Three major changes to Social Security are happening now, and one requires immediate action to avoid payment delays. The new rules affect how the government collects overpayments, enhances online security, and completely changes how some people get paid.
1. Overpayment Clawbacks Jump to 50%
The Social Security Administration (SSA) is getting more aggressive with overpayments. If the SSA accidentally pays you too much, it will now withhold up to 50% of your future benefits to get the money back. This is a huge increase from the previous 10% cap.
This new rule applies to any overpayments that occurred on or after April 25, 2025. If losing half your check would cause you financial hardship, you can contact the SSA to request a lower repayment rate. You can also appeal if you believe the overpayment wasn’t your fault.
2. New Security PIN is Optional
To boost security, the SSA is introducing a new Security Authentication PIN (SAP) for people with a my Social Security online account. This PIN is designed to make it faster to verify your identity when you call the SSA.
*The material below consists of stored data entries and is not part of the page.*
formula	symmetry	system	method	remark	result	lab value
Cr4AlInB4	No. 12	-	DFT (PBEsol)	-	volume per atom 9.9 Å^3/atom	-
Sr2PtAuN	No. 123	-	r2SCAN meta-GGA	-	electron-phonon resistivity at 300 K 12.3 uOhm cm	-
cuprite red copper oxide	-	+3% biaxial strain in the (111) plane, other dimensions held	DFT (PBEsol)	-	⟨σ∥⟩ (tension positive) 6.932 GPa	-
LaMoO4	No. 15	-	vdW-DF2	-	magnetic moment 0.16 Bohr magnetons per atom	-
AlZr	P-3m1	-	DFT (PBEsol)	-	in-plane ρλ product 9.455 10⁻¹⁶ Ω m²; ρλ product along [001] 29.87 10⁻¹⁶ Ω m²	-
Li3Tl	No. 225	at 3 GPa	r2SCAN+D3(BJ)	-	volume per atom 15.9 Å^3/atom	Li3Tl (Fm-3m) at ambient pressure: volume = 18.55 Å³/atom (diffraction)
BaMg2Cu2	No. 139	-	r2SCAN meta-GGA	-	softest optical mode frequency at q = 0 (negative if unstable) 94.43 cm⁻¹	-
Ni2Pt2Al	No. 12	-	DFT-LDA	-	N(E) within ~0.4 eV of EF 1.061 states/eV per atom; mixing energy relative to Ni4Al and Pt4Al in the I4/m structure -70.70 meV per atom	-
Mg2Hg2SeTe3	No. 156	on the lattice of Cd2Hg2SeTe3	MACE-MPA-0 (machine-learned potential)	-	softest optical mode frequency at q = 0 (negative if unstable) 23.56 cm⁻¹	-
Ga4PAs2Sb	No. 82	-	HSE06 hybrid DFT	-	computed lowest direct band-gap energy E_dir 1.178 eV	-
CuAlTe2	I-42d	-2.4% biaxial strain in the (001) plane	r2SCAN meta-GGA	-	strain-induced change in total energy 7.647 meV per atom; ⟨σ∥⟩ (tension positive) -1.906 GPa	-
BeS	P-3m1	-3% biaxial strain in the (0001) plane	rVV10	-	strain-induced change in total energy 20.97 meV per atom; ⟨σ∥⟩ (tension positive) -7.143 GPa	-
LuTa2Ru3	P4/mmm	-	HISS	-	volume per atom 16.3 Å^3/atom	-
MgSnSe2	No. 166	-	DFT (PBEsol)	-	a 4.049 Å; cell length c 19.98 Å; D_calc 5.287 g cm⁻³; mean distance to the closest neighbouring atom 2.821 Å	-
Cs (caesium)	No. 166	-	DFT (PBEsol)	-	in-plane ρλ product 29.84 10⁻¹⁶ Ω m²; ρλ product along [001] 28.81 10⁻¹⁶ Ω m²	-
rhombohedral moly disulfide	-	-2% uniaxial strain along [1-100]	PET-MAD-S 1.6+D3(BJ) (machine-learned potential)	without LO-TO splitting	ω_max(Γ) 443 cm⁻¹	unstrained MoS2 (P63/mmc): highest zone-centre phonon = 470 cm⁻¹ (300 K, infrared reflectivity)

There was some early confusion, but the SSA has confirmed this feature is completely optional. You don’t need an online account or a PIN to manage your benefits over the phone. You can still use the existing identity verification methods.
3. Paper Checks End This Month
This is the most urgent change. The SSA will stop issuing paper checks after September 30, 2025. If you still get your benefits by mail, you must act now to avoid interruptions.
You need to switch to one of two electronic payment options:
- Direct Deposit: Your benefit is sent directly to your bank account.
- Direct Express card: This is a prepaid debit card for beneficiaries who don’t have a bank account.
Contact the SSA immediately to update your payment information before the deadline.